Pam Theobald's next-door neighbor qualifies for soundproofing to her home to help lessen the roar of jet engines -- but Theobald does not.

Leonard Kuczkowski lives less than 3,000 feet from the runway at Buffalo Niagara International Airport in Cheektowaga, and his house is not on the list for improvements. But those living behind him and two doors down from him fall within the guidelines.

"We're getting it just as much as they are," said Kuczkowski, of Marilyn Drive. "The whole setup they've got just doesn't make sense."

He isn't the only one saying that.

"This is just crazy," said Susanne C. Austin, of Evergreen Place, whose house is not included in the improvements. "My house is now worthless. They're improving. Who's going to want to buy my house?"

There are several neighborhoods around the airport where some residents' homes are included while their neighbors' homes are not. The Niagara Frontier Transportation Authority has been fielding questions from homeowners who did not qualify for the noise abatement.

"This whole program was voluntary to improve the quality of life for those that we could based on the guidelines," said C. Douglas Hartmayer, director of public affairs for the NFTA.

The Federal Aviation Administration and the NFTA are spending $60 million over 10 years to make improvements to houses to help reduce interior noise. The homes that qualify could get triple-pane windows, improved insulation, soundproof doors, new furnaces and central air conditioning.

More than 1,700 homes have been identified for mitigation following a strict FAA protocol based on daily noise levels. Those houses were chosen according to a computer model that created a noise contour of 65 decibels and higher, Hartmayer said. The model adjusted for the recent improvements to the runway.

"[The houses] were literally laid on a map, and the households that fell into the 65 or higher [area] became eligible for the funding," he said.

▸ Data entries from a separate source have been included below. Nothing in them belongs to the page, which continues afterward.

DFT results

Crystal, Space group, Case, Theory, Remark, Result, experiment
tetragonal Ge1 In2 Se1, "I4̄2d, No. 122", -, r2SCAN, -, volume 29.6 Å³/atom, -
orthorhombic Al2 Ge1 O5, "Cmcm, No. 63", -, r2SCAN, -, density 4.35 g/cm³; energy above competing phases 58 meV/atom; cohesive energy 5.86 eV/atom, -
(0 0 1) monoclinic Li₂SO₄·H₂O surface, "P2₁, No. 4", -, r2SCAN+rVV10, -, surface energy 0.39 J/m2, -
orthorhombic holmium chromite, -, -, r2SCAN, -, formation energy -3.25 eV/atom, -
(2 1 0) orthorhombic Ge1 Ti1 surface, "Pnma, No. 62", -, r2SCAN, -, surface energy 1.13 J/m2, -
Sr4CaCl10, Immm, -, r2SCAN, -, density 2.96 g/cm³; energy above competing phases 13 meV/atom; cohesive energy 4.30 eV/atom, -
rock salt sodium hydride, -, -, r2SCAN, -, density 1.45 g/cm³; energy above competing phases -288 meV/atom; cohesive energy 1.99 eV/atom, "density = 1.36 g/cm³ (rock salt, X-ray density), cohesive energy = 91.8 kcal/mol (298 K)"
rhombohedral Hg1 Mg1 Te2, "R3m, No. 160", -, HSE06, -, calculated least direct gap 0.98 eV; calculated band gap with spin-orbit coupling 0.69 eV, -
Ag2HgSnTe3S, Cm, -, r2SCAN+rVV10, -, volume 30.6 Å³/atom, -
chalcopyrite ZnGeP2, I-42d, (101) surface, r2SCAN, -, surface energy 0.94 J/m2, -
(011̄4) trigonal Al1 Ge1 P1 surface, "P3m1, No. 156", -, r2SCAN, may be polar, surface energy 1.08 J/m2, -
cubic O4 Pd3 Sr1, "Pm3̄n, No. 223", -, r2SCAN+rVV10, -, formation energy -1.37 eV/atom, -
orthorhombic Na2 Pt1 Se2, "Cmc2₁, No. 36", -, "HSE06, with r2SCAN's spin-orbit correction", -, calculated band gap in the cell 1.82 eV, -
rhombohedral In1 Li6 Rh1, "R3m, No. 160", spin polarisation off, r2SCAN, -, formation energy -0.15 eV/atom, -
double perovskite LiLa₂MoO₆, -, "j: 0.0, double counting: following, bands: pbesol, kelvin: 600", PBEsol+DMFT at 600 K with J = 0 eV, -, "magnetic ions' share of the states at the poorer edge of the gap by DMFT, taken as 0 if there is no gap or a wide band sets it 0.00 %", -
A-site-ordered perovskite GdCu₃Fe₄O₁₂, -, -, r2SCAN+U, -, shear modulus 102 GPa; Young's modulus 263 GPa, -
(101̄0) kagome iron monostannide surface, -, -, r2SCAN, -, work function 4.32 eV, "FeSn (hexagonal kagome (alternating Fe3Sn and Sn2 layers), P6/mmm): work function = 4.1 eV (film, (0001) face, secondary electron cut-off photoemission)"
CaVSiO5, C2/c, -, r2SCAN+U, -, density 3.68 g/cm³; energy above competing phases -4 meV/atom, -
rhombohedral Co11 Ge5 Tc4, "R3̄m, No. 166", -, r2SCAN, -, volume 12.3 Å³/atom, -
wolframite nickel(II) tungstate, -, -, r2SCAN, -, volume 10.6 Å³/atom, volume = 10.65 Å³/atom (diffraction)
monoclinic Ge2 Rh1 Sm2, "C2/m, No. 12", -, r2SCAN, -, bulk modulus 95 GPa, -
tetragonal SiC₄H₈Br₄, "P4̄2₁c, No. 114", -, r2SCAN, -, volume 15.8 Å³/atom, volume = 15.38 Å³/atom (diffraction)
monoclinic Ca1 Ge1 Hf1 O5, "C2/c, No. 15", -, the RPA on formation and cohesion (on r2SCAN's orbitals), -, cohesive energy by the RPA 6.04 eV per atom; formation energy by the RPA -3.04 eV per atom, -
MgZn3S4, P-43m, -, HSE06, -, calculated least direct gap 3.51 eV; density 3.51 g/cm³; energy above competing phases 14 meV/atom, "Zn0.75Mg0.25S (alloy, P63mc): band gap = 3.95 eV (film, 300 K, optical transmission)"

But some residents feel the contour slices through some neighborhoods with what seems to be abandon. The result, they said, is that some residents will be basking in the air-conditioned quiet and others sulking with windows and doors closed to hear the television. The first 50 homes are to be finished this year.

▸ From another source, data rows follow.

Compound; Symmetry; Case; Method; Remark; Result
CSiGe2; Pmn21; -; WC; doubtful: it includes the strain energy of another functional's geometry; energy of mixing from CSi3 and CGe3 in the Pmmn structure 6.211 meV/atom
HfZrPdS6; P1; -; DFT (LDA); doubtful: it includes the strain energy of another functional's geometry; energy of mixing from Zr2PdS6 and Hf2PdS6 in the P-1 structure 0.920 meV/atom
CsAuClF2; C2/m; (100) surface, 9.4 Å film; SCAN+rVV10; doubtful: it includes the strain energy of another functional's geometry; surface energy 0.28 J/m²
Ta2Rh3; Fdd2; -; PET-OMat-S (machine-learned potential); without LO-TO splitting; highest zone-center phonon frequency 240 cm⁻¹
BaSrTe2(110) surface; P4/mmm; 17.0 Å film; hybrid DFT (HSE06); -; theoretical smallest direct gap 2.435 eV
Sr2Ag2Ga; C2/c; -; PET-MAD-S 1.6 (machine-learned potential); -; volume 26.7 Å³ per atom
KInSbH; R3m; point defect V_Sb⁰, 52-atom cell; hybrid DFT (HSE06); -; "theoretical widest gap near the Fermi level 0.853 eV; largest spin moment on one atom 0.077 μB"
In6PAs5; R3; point defect O_As (site 2 of 3), 1 in 20; r2SCAN+D3(BJ); doubtful; substitution energy -0.65 eV
BaTiPN; P4/nmm; -; DFT (r2SCAN); -; volume 20.3 Å³ per atom
Ta8Nb; I4/mmm; -; DFT (r2SCAN); -; density of states within about 0.4 eV of the Fermi level 1.287 states/eV per atom
PtAgBi2; P-3m1; (10-10) surface, 11.5 Å film; DFT (PBEsol); -; work function 4.13 eV
Na3LiPo4Se4S4; C222; -; DFT (PBEsol); -; "density 5.745 g/cm³; mean distance to the nearest neighbour 2.811 Å; lattice constant a 8.272 Å; lattice constant b 11.48 Å; lattice constant c 8.255 Å; mean distance from Na to its 6 nearest neighbours 2.961 Å"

First-principles data

Formula	Space group	System	Theory	Volume [Å³ per atom]
Al2ZrO5	Cmcm	-0.5% biaxial strain in the (001) plane	OFR2	11.1
AlLa3O	#123	-	DFT-HSE06	25.0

r2SCAN+rVV10 with HSE06 band edges gives P-3m1 La2O2Se(01-11) on I-42d MgGeAs2(110) a VBM of La2O2Se relative to MgGeAs2 of -1.18 eV and a CBM of La2O2Se relative to MgGeAs2 of 0.570 eV.

r2SCAN+rVV10 with HSE06 band edges gives cubic Ag2O(110) on a cubic NaBr(110) substrate, fit 2 a VBM of Ag2O relative to NaBr of 1.84 eV and a CBM of Ag2O relative to NaBr of -2.47 eV.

Donna Lis has lived on Evergreen Place her entire life. She said the noise has increased over the years as planes have gotten bigger and more flights have come to the airport. Her house did not make the cut.

"It stops three houses from me, which is ridiculous," she said. "They're saying that house is louder?"

"It makes no sense to them. It makes no sense to me," Cheektowaga Council Member Thomas M. Johnson Jr. said, adding that neighbors have the same air traffic over their home.

He said the lines cutting through neighborhoods illustrate a basic flaw in the study, and he said he hopes the FAA and the NFTA will reconsider.

Hartmayer said the guidelines are clear and strict.

"You're only able to fund the homes that fall into that contour. The funding is not available to do homes [that] do not," he said.